Hi all,
I have just noted down some specifics on how the message could be
encoded and flaged. I hope this more formal spec will raise some
additional comments and describe better what I am thinking along:
----
The CONTENT part of a I18N syslog message has the following ABNF [12]
definition (I just filled in those details that I so far made my
mind up on):
CONTENT = HDR-I18N SP CONTENT-I18N
HDR-I18N = COOKIE ENCODING
COOKIE = "@#" %d73 "18" %d110 ; that is: "@#I18n"
; note the capital "I" and lower case "n"
ENCODING = ??? ; to be decided, e.g. USASCII, but prefer
; "MIME-binding" NO SP allowed
MSGN-I18N = 1*%((%d33-126) / SP)
SP = %d32
As can be seen, an I18N content message is embeded into a RFC3164
[12] content field. The I18N content is distinguished from plain
RFC3164 content by the presence of a HDR-I18N COOKIE. If the COOKIE
is present, the ENCODING part of the HDR-I18N tells which encoding is
used. After a space, the actual content appears.
I have not yet put any real thoughts into what the actual encoding
may look like. I have the weak opinion that we can borrow something
by MIME. For example, we can support base64 and quoted-printable
encodings and have different charsets. Also UTF-7 is a good choice. I
need to do more homework reading the other specs to come up with a
real suggestion. Comments in this regard are extermely welcome.

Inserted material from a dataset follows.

r²SCAN+rVV10 run on initially bare amorphous HfO2, after adsorbing 2.5 HCl per nm², 1.20 nm² cell (remark: a rebuilt layer, which a real surface needn't reach; one patch of a glass that a learned potential made) finished: ΔV_vac relative to the unmodified surface, referenced to the bulk-like potential in the slab interior = -0.04 eV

The following examples are given.
Example 1
<34>Oct 11 22:14:15 mymachine su: @#I18n??USANSI?? 'su root'
failed for
lonvick on /dev/pts/8
In this example, as it was originally described in RFC 3164, the
message CONTENT actually is in US ANSI so it could also be sent in a
plain RFC3164 message. To remove uncertainty, it was specifically
flagged as being US ANSI.
Example 2
<165>Aug 24 05:34:00 10.1.1.1 myproc[10]:
@#I18n??QUOTED-PRINTABLE??Gr=FC=DF Gott
In this example, we have non US ANSI characters. The CONTENT part
contains "Gruess Gott" which is the Bavarian way of saying hello. I
am using a replacement writing method to make this readable in US
ANSI. The actual string in ABNF is %x47.72.fc.fd.20.47.6f.74.74. As
the content encoding notation and specification is not yet decided, I
used QUOTED-PRINTABLE encoding in this sample.
----
Please notet that I also changed where the i18n header occurs: it is no
longer at the start of the MSG part but rather at the start of the
CONTENT part itself. I think this is more natural, as the TAG value
should have no problem with being in US ANSI. At least, it would greatly
easy compatibility with existing systems and recordings. On the other
hand, it may introduce uncertainties if there is a good reason for non
US ANSI characters in the TAG. Maybe we already have them in some
environments...
I hope this clarifies what I am currently thinking. Especially the
samples should provide a good view of how I think i18n can be embeded in
existing syslog without any change in any existing components (relays
will not need to be touched at all).
I am looking forward to any comments.
Rainer
> Hi Rainer,
>
> Having an unusual header in the MSG part of the syslog
> message would be
> fine, but also adding some readable code to determine the
> encoding type
> would be good.
>
> @@$$##USASCII or @@$$##Base64 etc.
>
> Syslog message are meant to be read by humans after all :)
>
> Even if we can't decode the text that follows, we will know that it is
> encoded and in what form.
>
> Cheers
>
> Andrew
>
>
>
> -----Original Message-----
> From: Rainer Gerhards [mailto:[EMAIL PROTECTED]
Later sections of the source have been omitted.